Following the Facilities



Georgia projects illustrate how infrastructure-rich sites dictate location decisions; incentives are still important, too.

by RON STARNER

W

hen Harry DeHaven observes the US$100 million data center he supervises for New York Life in suburban Atlanta, he sees more than a mission-critical operation for a company that manages $200 billion in assets.
      He sees the culmination of an 18-month site search that found its way to Forsyth County, Ga., because the location offered a hardened facility that was virtually move-in ready thanks to an Atlanta-based company that constructed the building but never occupied it.
      It's called following the facilities, and a growing number of domestic and international companies are choosing Georgia locations because they offer buildings, plants or sites that are ready for business.
From left to right, U.S. Rep. John Linder (R-Ga.), New York Life Chairman and CEO Sy Sternberg, Georgia Gov. Sonny Perdue and Jack Conway, chairman of the Forsyth County Board of Commissioners, cut the ribbon on New York Life's $100-million data center in suburban Atlanta.

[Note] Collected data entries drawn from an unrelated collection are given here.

a-P2O5-WO3-SiO2-In2O3 (molar ratio 45.4:26.2:20:8.5) by ML-r2SCAN+rVV10 (remark: a learned potential made the glass) → mass density ρ_m 3.57 g/cm3
a-Te31Ge26Se23S20 by ML-r2SCAN+rVV10 (remark: a learned potential made the glass) → mass density ρ_m 4.34 g/cm3
a-In2O3-MgO-SnO2-BaO (molar ratio 24.2:28.6:26.1:21.1) by ML-r2SCAN+rVV10 (remark: a learned potential made the glass) → mass density ρ_m 5.85 g/cm3
amorphous Fe66Si21W13 alloy by ML-r²SCAN (remark: a learned potential made the glass) → mass density ρ_m 8.96 g/cm3
a-SiO2-La2O3-B2O3 (molar ratio 62.1:20.7:17.2) by ML-r2SCAN+rVV10 (remark: a learned potential made the glass) → mass density ρ_m 3.76 g/cm3
amorphous Co53Ca24Nb17B6 alloy by ML-r²SCAN (remark: a learned potential made the glass) → mass density ρ_m 5.48 g/cm3
amorphous In48Sn38Ni14 oxide by ML-r2SCAN+rVV10 (remark: a learned potential made the glass) → mass density ρ_m 6.68 g/cm3
amorphous Ge26As26Se29S19 by ML-r2SCAN+rVV10 (remark: a learned potential made the glass) → mass density ρ_m 4.09 g/cm3
a-Nb2O5-Ta2O5-ZrO2-BaO (molar ratio 23.9:21:36.2:18.8) by ML-r2SCAN+rVV10 (remark: a learned potential made the glass) → mass density ρ_m 5.81 g/cm3
amorphous Y45Zr31Ti24 by ML-r²SCAN (remark: a learned potential made the glass) → mass density ρ_m 5.09 g/cm3
amorphous Fe47Ni33B20 alloy by ML-r²SCAN (remark: a learned potential made the glass) → mass density ρ_m 7.76 g/cm3
amorphous Sb40Ge14Si21Te25 by ML-r2SCAN+rVV10 (remark: a learned potential made the glass) → mass density ρ_m 5.27 g/cm3
a-Al0.42Si0.31B0.19Ge0.08O0.74N0.63 by ML-r2SCAN+rVV10 (remark: a learned potential made the glass) → mass density ρ_m 2.98 g/cm3
a-Te88S7Sn5 by ML-r2SCAN+rVV10 (remark: a learned potential made the glass) → mass density ρ_m 5.66 g/cm3
a-Se48Sb29Sc23 by ML-r2SCAN+rVV10 (remark: a learned potential made the glass) → mass density ρ_m 4.93 g/cm3
amorphous Ag7Ge6Zr87 by ML-r2SCAN+rVV10 (remark: a learned potential made the glass) → mass density ρ_m 6.73 g/cm3
amorphous Zr57Mo32Bi11 alloy by ML-r²SCAN (remark: a learned potential made the glass) → mass density ρ_m 8.04 g/cm3
a-Al2O3-SnO2 (molar ratio 53.8:46.2) by ML-r2SCAN+rVV10 (remark: a learned potential made the glass) → mass density ρ_m 4.51 g/cm3
a-TiO2-ZnO-Al2O3-La2O3 (molar ratio 36.4:33.8:16.9:13) by ML-r2SCAN+rVV10 (remark: a learned potential made the glass) → mass density ρ_m 4.73 g/cm3
a-Ta0.85Mg0.08Y0.07O0.92N0.92 by ML-r2SCAN+rVV10 (remark: a learned potential made the glass) → mass density ρ_m 8.50 g/cm3
a-S57Te38As5 by ML-r2SCAN+rVV10 (remark: a learned potential made the glass) → mass density ρ_m 3.90 g/cm3
amorphous La51Zr26Hf23 oxynitride with 43% N by ML-r2SCAN+rVV10 (remark: a learned potential made the glass) → mass density ρ_m 6.73 g/cm3
a-ZrO2-SiO2-SrO (molar ratio 66:23:11) by ML-r2SCAN+rVV10 (remark: a learned potential made the glass) → mass density ρ_m 4.63 g/cm3
amorphous Si54Ir21B18Ta7 oxide by ML-r2SCAN+rVV10 (remark: a learned potential made the glass) → mass density ρ_m 3.66 g/cm3
a-Se61Te32Ge7 by ML-r2SCAN+rVV10 (remark: a learned potential made the glass) → mass density ρ_m 4.81 g/cm3
amorphous Au50Sb32Sn18 oxide by ML-r2SCAN+rVV10 (remark: a learned potential made the glass) → mass density ρ_m 7.39 g/cm3
a-ZrO2-TiO2-Al2O3-SnO2 (molar ratio 44.2:24.3:10.5:21) by ML-r2SCAN+rVV10 (remark: a learned potential made the glass) → mass density ρ_m 5.03 g/cm3
amorphous Si45Nb43Zr12 oxide by ML-r2SCAN+rVV10 (remark: a learned potential made the glass) → mass density ρ_m 3.42 g/cm3
a-B63Co19P12C6 by ML-r²SCAN (remark: a learned potential made the glass) → mass density ρ_m 5.30 g/cm3
amorphous Si27Te61S12 by ML-r2SCAN+rVV10 (remark: a learned potential made the glass) → mass density ρ_m 4.23 g/cm3
a-Si0.6Zr0.25Al0.15O0.63N0.87 by ML-r2SCAN+rVV10 (remark: a learned potential made the glass) → mass density ρ_m 3.66 g/cm3
a-S37Se33Ge30 by ML-r2SCAN+rVV10 (remark: a learned potential made the glass) → mass density ρ_m 3.32 g/cm3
According to ML-r2SCAN, BeFeGe2As4 (I-4, #82) has a largest effective e31 of a substrate-clamped film of 0.155 C/m2.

      "We became interested in the building first," says Corporate Vice President DeHaven, who along with 65 other employees made the move from suburban New Jersey to upscale Alpharetta in north metro Atlanta. "This building was built to be hardened. It had power from three different substations. The backup generators were already here. It had multiple water suppliers and multiple telecommunications services. In other words, there was no single point of failure."
      Telecom giant BellSouth built the facility several years ago but embarked on a corporate consolidation before it could move in.
      That opened the door, literally, for New York Life to occupy the 134,000-sq.-ft. (12,449-sq.-m.) plant with high-tech infrastructure and space for 140 workstations.
      "We considered several locations throughout the country, but in the final analysis, there was really no choice," says Sy Sternberg, chairman and CEO of New York Life, the largest mutual life insurance company in America. The Atlanta market offered "an excellent talent pool, first-rate housing, terrific educational opportunities and a superb quality of life," the CEO says.
      The site search, conducted by Cushman & Wakefield, stretched as far west as Arizona. Dallas, Charlotte and Atlanta emerged as finalists, but the building in North Georgia sealed the deal.
      With two backup generators and 1,104 batteries, the building is capable of handling all New York Life transactions should a disaster take out the company's Northeast headquarters. The Fortune 100 firm, founded in 1845, has a history of maintaining operations during difficult times. During the Civil War, its employees crossed lines under white flags to pay claims submitted by their customers.
      Today, 100 New York Life workers call Forsyth County home, at the company's third major facility in Georgia.